Bridging the Gap through Home Visits

Adapted from the book: I Hear You Knocking, but You Can’t Come In by Eric Davis

Family engagement is so much more than just getting parents to attend their child’s school program.  Years of research give evidence that when parents are engaged in their child’s learning; they begin to see a difference in their child’s academic progress, improved attendance in school, better behavior and a more positive attitude about school as a whole.  So why is it still a struggle for school districts to engage all families in school programs? Could it be a relationship problem?  Are families feeling welcomed, respected and included in the school’s learning community?

It is important to step back and take a look at our school culture and environment to see if our school is a place that parents and families want to be a part of.  A welcoming environment is the most important step to making families feel that you genuinely care about them.  When you welcome their participation, ideas, and listen to their needs, parents begin to associate more opening and willingly to their child’s principal and teachers.  This relationship grows even deeper when a home visitation program is included in the school culture of building relationships.
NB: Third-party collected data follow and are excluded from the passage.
According to ML-DFT (r2SCAN), SrPbO2 [C2/c] has a ΔH_f of -2.08 eV per atom.

At the ML-DFT (r2SCAN) level, K2Nb3SbO11 [C2/c] shows an estimated bandgap of 3.26 eV.

At the ML-r2SCAN+rVV10 level, (C6H8As2)(C6Br2F4) [P-1] shows an incompressibility of 11.1 GPa.

At the ML-r2SCAN, quasi-harmonic to first order level, Y2Ge3N6 [Fdd2] shows an average linear CTE at 300 K (r2SCAN) of 5.4 ppm/K.

According to ML-HSE06 + SOC, the junction between In0.4375Al0.1875Ga0.375As and Ge0.8125Si0.1875 grown on Ge(001) (remark: this method failed a lab check) has a valence band offset of the first layer with respect to the second layer of -0.38 eV.

According to ML-hybrid DFT (HSE06), LiTaPaSn [F-43m, No. 216] has an estimated bandgap of 0.00 eV.

At the ML-DFT (r2SCAN) level, the barium–rhodium anti-site defect pair in BaRh3 [Pm-3m, No. 221] (charge: 0) shows a formation energy of a close antisite pair of 2.85 eV.

At the ML-DFT (r2SCAN) level, AlNbN2 [P6_3/mmc, No. 194] shows a conduction-band effective mass of 0.57 m0.

At the ML-DFT (r2SCAN) level, Y3TiPd2 [P4mm] shows an incompressibility of 76 GPa.

According to ML-DFT (r2SCAN), Sr4Au2Zn [R-3m, No. 166] has an estimated bandgap of 0.00 eV.

At the ML-DFT (r2SCAN) level, amorphous nickel-cobalt-boron alloy (56 at.% Ni, 28 at.% Co and 16 at.% B) (remark: a learned potential made the glass) shows a mass density ρ_m of 8.52 g/cc.

According to ML-DD-r2SCANH, NH4HCO3 [Pccn, No. 56] has an estimated bandgap of 9.96 eV.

Within ML-r²SCAN, amorphous aluminum silicon oxynitride (Si/(Al+Si) = 0.25, N/(N+O) = 0.4) (remark: a learned potential made the glass) is found to have a static dielectric constant of 8.8. Within ML-r²SCAN, a-Ge₀.₅₄Ti₀.₂₈La₀.₁₈O₁.₉₁ (remark: a learned potential made the glass) is found to have a static dielectric constant of 13.9. Within ML-r²SCAN, a-Te₀.₉₂O₀.₀₈ (2.335 g/cm3) (remark: a learned potential made the glass) is found to have a static dielectric constant of 34.7. Within ML-r²SCAN, amorphous Bi64Lu36 oxynitride with 76% N (remark: a learned potential made the glass) is found to have a static dielectric constant of 24.1. Within ML-r²SCAN, amorphous Si64Ti18La18 oxide (remark: a learned potential made the glass) is found to have a static dielectric constant of 9.0. a-Hf₀.₆₁Ti₀.₂Y₀.₁₉O₁.₉ was studied in ML-r²SCAN (remark: a learned potential made the glass), where its static dielectric constant equals 20.8. a-Se₀.₄₉C₀.₃₂Si₀.₁₉ was studied in ML-r²SCAN (remark: a learned potential made the glass), where its static dielectric constant equals 7.30. a-Zn₀.₅In₀.₂₂Si₀.₁₅Mg₀.₁₃O₁.₂₆ was studied in ML-r²SCAN (remark: a learned potential made the glass), where its static dielectric constant equals 11.7.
Estimates from a network trained on simulations for known or invented materials (not simulated directly):

Calculations on amorphous Al50Ba38Hf12 oxide with ML-r2SCAN+rVV10 (remark: a learned potential made the glass) yield a density ρ of 4.84 g/cm³.

Calculations on crystalline Cu3Pd on amorphous ZrO2 with ML-r²SCAN (remark: a learned potential made the glass) yield a work per unit area to separate the interface without relaxation of 0.91 J/m2.

With ML-r²SCAN, we obtain for a (001)-oriented surface of orthorhombic Ce2Ge3K2 (No. 63) a WF of 2.19 eV.

Calculations on Ca10(VO4)6S (P-3) (at 300 K) with ML-r²SCAN yield an isotopically pure lattice thermal conductivity of 1.43 W/(m K).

Properties predicted by machine learning for possibly hypothetical materials:

NiScO2 [C2/m, #12] by ML-r2SCAN -> ε_elec from r2SCAN 5.93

Task: estimate the ML-r2SCAN result for Al1 Pt1 Sr1(10-11) (space group P-3m1).
Answer: surface formation energy 0.78 J/m^2

Q: What does ML-r²SCAN+rVV10 give for Ba1 K2 S4 Th1 (space group P2/m)?
A: The hole effective mass is 1.57 m0.

Q: What does ML-r²SCAN+rVV10 give for Immm RbO(001) on P-4m2 CdZnTe2(100) [zincblende (110)] (remark: this method failed a lab check)?
A: The W_sep is 0.27 J/m^2.

Q: What does ML-HSE06+SOC give for the In0.25Al0.75As0.3125Sb0.6875/Al0.0625Ga0.9375Sb interface, coherently strained to (110)-oriented Ge (remark: this method failed a lab check)?
A: The VBO (In0.25Al0.75As0.3125Sb0.6875 − Al0.0625Ga0.9375Sb) is -0.46 eV.

Task: estimate the ML-r2SCAN result for YSbO4 (space group Cmmm).
Answer: ε_∞ (r2SCAN) 3.95

Q: What does ML-r²SCAN+rVV10 give for Y2MgCdTe3O2 (space group P-1)?
A: The hole effective mass is 0.51 m0.

Task: estimate the ML model of the study of adsorption in HSE06+D4 (starting from r²SCAN+rVV10's structures) result for Cs3 Ge1 Te3(110) (space group C2/c).
Answer: O adsorption energy (HSE06+D4) 1.39 eV

Task: estimate the ML-r2SCAN result for Ge2 La1 Mo1 Pd1 (space group P4/nmm).
Answer: plasma frequency 3.10 eV

Q: What does ML-r²SCAN+rVV10 with HSE06 band edges give for interstitial Te in Ge1 Hf1 S3 Te1 (space group Cm) (Δμ at the growth limit of lowest defect ΔH_f) (remark: further charges may be stable)?
A: The defect formation energy at mid-gap is 1.83 eV.

Task: estimate the ML-r²SCAN, quasi-harmonic to first order result for Be1 Cd3 S4 (space group I-42m).
Answer: direction-averaged linear expansion coefficient α_L(300 K) computed with the r2SCAN functional 5.9 10⁻⁶/K

Q: What does ML-r²SCAN with HSE06 band edges give for the 6H-SiC(0001)/Ca2In interface (remark: this method failed a lab check)?
A: The n-type Schottky barrier is 0.97 eV.

Q: What does ML-r²SCAN+rVV10 with HSE06 band edges give for the Sc(0001)/single-layer PtSe2 contact (remark: this method failed a lab check)?
A: The n-type Schottky barrier is 1.38 eV.

Task: estimate the ML-r²SCAN+rVV10 result for C11H10ZnBr2O5 (space group P-1).
Answer: rigidity modulus 7.3 GPa

Task: estimate the ML-r2SCAN result for AuTiRuO6 (space group P2/m).
Answer: E_f -1.49 eV atom⁻¹

Task: estimate the ML-r²SCAN+rVV10 result for Mg(CO3)2·6H2O (space group P21/c).
Answer: average electron effective mass 0.96 m0

Task: estimate the ML-r2SCAN result for Cr2 Na2 O17 Ra6 Ru2 (space group P63/mmc).
Answer: E_f -2.35 eV atom⁻¹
{"compound": "C8H12Bi2FeN4O2S2", "space_group": "P21/c", "method": "ML-r2SCAN+rVV10", "density-of-states mass of conduction electrons [m₀]": 3}
{"compound": "Cs2NaCaCl5", "space_group": "Cmc21", "method": "ML-r2SCAN+rVV10", "density-of-states mass of conduction electrons [m₀]": 0.5}
{"compound": "Rb6O5PCl", "space_group": "F-43m", "method": "ML-r2SCAN", "density-of-states mass of conduction electrons [m₀]": 0.5}
{"compound": "Al2BaSe4", "space_group": "I422", "method": "ML-r2SCAN+rVV10", "density-of-states mass of conduction electrons [m₀]": 0.6}
{"compound": "ordered PbS0.25Se0.75", "space_group": "Cmmm", "method": "ML-r2SCAN+rVV10", "density-of-states mass of conduction electrons [m₀]": 0.22}
{"compound": "Ta2PdBaO8", "space_group": "P-3", "method": "ML-r2SCAN", "density-of-states mass of conduction electrons [m₀]": 12}
{"compound": "Sb2NiF8", "space_group": "C2/m", "method": "ML-r2SCAN+U+rVV10", "density-of-states mass of conduction electrons [m₀]": 10}
{"compound": "CrFe2TeO8", "space_group": "P-1", "method": "ML-r2SCAN", "density-of-states mass of conduction electrons [m₀]": 9}
{"compound": "CsPbBrCl2", "space_group": "P4/mbm", "method": "ML-r2SCAN+rVV10", "density-of-states mass of conduction electrons [m₀]": 0.6}
{"compound": "SnAl6Rb9K2P11", "space_group": "Ibam", "method": "ML-r2SCAN+rVV10", "density-of-states mass of conduction electrons [m₀]": 0.7}
{"compound": "Sr4Tc3O10", "space_group": "I4/mmm", "method": "ML-r2SCAN", "density-of-states mass of conduction electrons [m₀]": 3}
{"compound": "MoMg3O4", "space_group": "Pmmn", "method": "ML-r2SCAN+U", "density-of-states mass of conduction electrons [m₀]": 1.1}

1. CuTa2Te4 (Pm): ML-r2SCAN G-modulus 33.9 GPa
2. DyZnSi(20-21) (P6_3/mmc): ML-r2SCAN γ_surf 1.43 J m-2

At the ML-r2SCAN meta-GGA level, Ce2Rh3Ir3B4 in P2/m shows a DOS at the Fermi level of 0.51 per eV per atom.

According to ML-r2SCAN meta-GGA, Mg5NbCr2Ag13Pd3 in P-4m2 has a DOS at the Fermi level of 0.34 per eV per atom.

Values estimated by a neural network for known or invented materials

## PaZr14B9 in C2/m, neutral B vacancy (V(B)), B-rich
ML-r²SCAN results
E_form: 2.37 eV

## In0.25Ga0.75As0.75Sb0.25/In0.75Ga0.25As on ZnSe(001)
ML-HSE06 + SOC results
remark: this method failed a lab check
conduction band offset ΔE_c (positive if lower in In0.25Ga0.75As0.75Sb0.25): -0.38 eV

## bilayer PdSeO3
ML-r²SCAN+rVV10 results
remark: this method failed a lab check
reversible work of separation per unit interface area: 0.408 J/m2

## ZrBaF6 in Cmme, F self-interstitial (F(i))
ML-r²SCAN with HSE06 band edges results
remark: further charges may be stable
(+/0) level relative to the valence band maximum: 1.15 eV

## GaZnAsTe in Pmn21
ML-r²SCAN results
compression modulus: 59 GPa

## bilayer CrSe2
ML-r²SCAN+rVV10 results
remark: this method failed a lab check
reversible work of separation per unit interface area: 0.441 J/m2

## LiNa2I3Se12 in R-3m
ML-HSE results
estimated bandgap: 1.55 eV

## GaAs in P63mc, H at an interstitial site (H(i))
an ML model of the study of a defect (r²SCAN, against HSE06's band edges) results
remark: further charges may be stable
formation energy of the defect with the Fermi level at mid-gap, under growth conditions that favour it: 2.23 eV

## ordered LaScBi2Te0.75Se5.25 in I4/mcm
ML-r²SCAN+rVV10 results
rigidity modulus: 26.1 GPa

## HfPdF8 in C2/m
ML-r²SCAN and HSE06 results
ε_∞: 2.76

## RbAgO (110) deposited on SnNb2O6 (100)
ML-r²SCAN+rVV10 with HSE06 band edges results
valence band offset ΔE_v (positive if lower in SnNb2O6): -0.24 eV

## Ba3PbBr8 in I4/mmm, O on Br's site
ML-r²SCAN+rVV10 with HSE06 band edges results
remark: further charges may be stable
(+/0) level relative to the valence band maximum: 1.09 eV

## WNa3RbO5 in C2/m
ML-r²SCAN results
compression modulus: 49.1 GPa

## ordered CaTe0.25S0.75 in Pm-3m, Ca vacancy (V(Ca)), in the growth that favours it most
ML-r²SCAN with HSE06 band edges results
remark: further charges may be stable
formation energy ΔE_f with the Fermi level at the center of the bandgap: 0.86 eV

## Co48Fe29Zr12Ta11 metallic glass (at.%)
ML-r²SCAN results
remark: a learned potential made the glass
dens.: 9.43 g cm⁻³

## stack of two Cu2Br(OH)3 monolayers
ML-r²SCAN+rVV10 results
remark: this method failed a lab check
reversible work of separation per unit interface area: 0.668 J/m2

## TiO2 (112) (I41/amd) deposited on Ba2ZnAs2 (010)
ML-r²SCAN+rVV10 with HSE06 band edges results
valence band offset ΔE_v (positive if lower in Ba2ZnAs2): -3.44 eV

## ordered Cd0.25Zn0.75Te in P-43m, Li replacing Zn (Li(Zn))
ML-HSE results
remark: further charges may be stable
(0/−) level relative to the valence band maximum: 0.06 eV

## InK3Br6 in P21/c
ML-r²SCAN results
electronic dielectric permittivity ε_el (r2SCAN meta-GGA): 2.91

## Th3Ta10MoN17 in P-4m2
ML-r²SCAN results
formation enthalpy: -1.38 eV atom⁻¹

## ZrSi3O8 (112) surface in C222
ML-r²SCAN results
surface energy: 1.32 J/m2

## amorphous Si61Al31B8 oxide
ML-r²SCAN+rVV10 results
remark: a learned potential made the glass
dens.: 2.34 g cm⁻³

## BeSbO (210) surface in P213
ML-r²SCAN results
E_vac − E_F: 4.50 eV

## Zn3MnB8F32 in C2/m
ML-r²SCAN+rVV10 results
formation enthalpy: -2.99 eV atom⁻¹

A fitted model's guesses for materials that may not exist

We ran ML-r²SCAN on the CrBa₄GeS₈ (0 1 0) surface (space group Pmc2₁) and found that its E_vac − E_VBM is 3.98 eV. When the potassium cyanamide (1 0 1) surface (space group P4/nmm) is calculated with ML-r²SCAN, the E_vac − E_VBM is 3.05 eV. We ran ML-r²SCAN+rVV10 on the (010) surface of La3In3Sb4Te10Se6 (space group C2/c) and found that its E_vac − E_VBM is 5.30 eV. We ran ML-r²SCAN+rVV10 on the Bi₂SrTe₄ (1 0 0) surface (space group Pnma) and found that its E_vac − E_VBM is 4.84 eV. We ran ML-r²SCAN on the AlKTl₂F₆ (01-18) surface (space group R-3m) and found that its E_vac − E_VBM is 6.85 eV. When the GaZnAsTe (11-20) surface (space group R3m) is calculated with ML-r²SCAN+rVV10, the E_vac − E_VBM is 5.26 eV. When the FeCrO₃ (1 1 0) surface (space group Pm-3m) is calculated with ML-r²SCAN+U, the E_vac − E_VBM is 5.90 eV. We ran ML-r²SCAN+rVV10 on the (110) surface of CaGa2Se4 (space group Cccm) and found that its E_vac − E_VBM is 6.28 eV. When the Be₃Cs₂SiTe₆ (0 0 1) surface (space group C2/c) is calculated with ML-r²SCAN, the E_vac − E_VBM is 4.09 eV. We ran ML-r²SCAN on the copper niobate (10-11) surface (space group P-31m) and found that its E_vac − E_VBM is 7.31 eV. We ran ML-r²SCAN+rVV10 on the Rh₂SrO₄ (1 0 0) surface (space group P2/c) and found that its E_vac − E_VBM is 1.49 eV. When the (102) surface of Na2HgSnSe4 (space group I-42m) is calculated with ML-r²SCAN+rVV10, the E_vac − E_VBM is 5.28 eV. We ran ML-r²SCAN+rVV10 on the TcHfCsN₄ (1 0 0) surface (space group Pna2₁) and found that its E_vac − E_VBM is 4.47 eV. When the Bi₄Au₃Gd₃ (1 1 0) surface (space group I-43d) is calculated with ML-r²SCAN+rVV10, the E_vac − E_VBM is 4.48 eV. We ran ML-r²SCAN on the ZnNa₄SeS₂ (1 1 0) surface (space group P2₁/c) and found that its E_vac − E_VBM is 4.01 eV. When the (001) surface of MgTiN2 (space group P4/nmm) is calculated with ML-r²SCAN, the E_vac − E_VBM is 4.16 eV. When the lithium bromide (2 1 0) surface (space group Fm-3m) is calculated with ML-r²SCAN, the E_vac − E_VBM is 7.00 eV. When the SrSiN₂ (0 0 1) surface (space group I-42d) is calculated with ML-r²SCAN, the E_vac − E_VBM is 3.59 eV. We ran ML-r²SCAN on the AlGaSrSe₄ (1 0 0) surface (space group P4/nbm) and found that its E_vac − E_VBM is 6.36 eV. When the (210) surface of AgHgSeCl (space group P4/mmm) is calculated with ML-r²SCAN, the E_vac − E_VBM is 5.50 eV. When the (10-1) surface of Ba3Al2P4 (space group C2/c) is calculated with ML-r²SCAN, the E_vac − E_VBM is 3.43 eV. When the (010) surface of Ba3Zr3WO12 (space group P21/c) is calculated with ML-r²SCAN, the E_vac − E_VBM is 5.24 eV. When the (101) surface of Li3InP2 (space group P42/nmc) is calculated with ML-r²SCAN, the E_vac − E_VBM is 3.83 eV. We ran ML-r²SCAN+rVV10 on the (100) surface of K2VSe2S (space group P-1) and found that its E_vac − E_VBM is 3.82 eV. When the (10-2) surface of Ag2CuNiF6 (space group P21/c) is calculated with ML-r²SCAN+U, the E_vac − E_VBM is 6.54 eV. When the (112) surface of BInO3 (space group Pnma) is calculated with ML-r²SCAN, the E_vac − E_VBM is 7.00 eV. We ran ML-r²SCAN on the (010) surface of In2AlN3 (space group Cmc21) and found that its E_vac − E_VBM is 5.39 eV. We ran ML-r²SCAN on the β-sodium hexafluoroaluminate (0 0 1) surface (space group Immm) and found that its E_vac − E_VBM is 7.45 eV. We ran ML-r²SCAN+rVV10 on the (11-2) surface of CrTeO6 (space group Pc) and found that its E_vac − E_VBM is 8.38 eV. When the (100) surface of K2Na2TiTe4 (space group P42/mcm) is calculated with ML-r²SCAN, the E_vac − E_VBM is 4.74 eV. We ran ML-r²SCAN+rVV10 on the Al₃CuO₅ (1 0 0) surface (space group C2/m) and found that its E_vac − E_VBM is 4.95 eV. We ran ML-r²SCAN on the (201) surface of YCdSnO5 (space group C2/m) and found that its E_vac − E_VBM is 6.11 eV.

Output of a DFT surrogate for possibly hypothetical materials.

Calculations on BaHgCr2O8 (R-3) with ML-HSE06 yield a predicted band gap of 3.58 eV.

Surrogate-model predictions for possibly hypothetical materials

Calculations on lithium trivanadate (space group C2/m, #12) with ML-HSE06 hybrid DFT yield a predicted E_g (direct) of 3.1 eV.

With ML-r2SCAN meta-GGA, we obtain for BePd₈Ru₄Pt₅ (space group Cmmm, #65) an elastic constant C66 of 112 GPa.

Home visitation programs are not a new idea, as it has been used by Head Start Programs for years as a requirement for student enrollment and family engagement.  But research is finding that home visitation programs can bridge the gap between the home and school and have lasting impacts on student achievement.  Home visits give teachers a way to learn more about their students and get parents more involved in their child’s education.  More importantly, the relationship building has a strong impact on families feeling that their child’s teacher really cares about them outside of school.  This impact leads to positive results for more engaged families.

Here are a few tips when starting a new home visitation program that may help to smooth the transition for teachers and parents:

1.       The home visit should last between 20 and 40 minutes.  Plan ahead of time with the family to schedule the visit when if best suits them.

2.      Bring something to leave with the family that will support their student’s success.  (some schools have made gift bags with school supplies to help with homework projects)

3.      When you enter the home, don’t look nervous or uncomfortable.  Your actions during the first five minutes will make or break the visit.  Start the visit by finding something positive to say about the home.

4.      State the purpose of the visit ensuring the parent that you are here to build a relationship with the family and support the success of their child.

5.      Ask the parent if they have any questions about the school or what their child is learning.

6.      Close the visit by letting the parent know that he/she can contact you if there are issues or concerns relating to their child.  Give contact information on a printed card or paper with suggested time to best reach you.

7.      Thank the parent for opening their home to you and let them know you are looking forward to partnering with them to support their child’s success.

8.      After the visit, send a handwritten thank you note to the parent via US mail.  This further demonstrates your commitment to the partnership and completes the process.

By including the home visits’ program in your school, teachers are getting to know their students and families more closely.  This enables the parents to become powerful advocates in their child’s education.  The positive results will show an increased connection with students and families through a collaborative partnership among educators.  This also leads to an increased trust and communication with families and their children will gain confidence and academic success.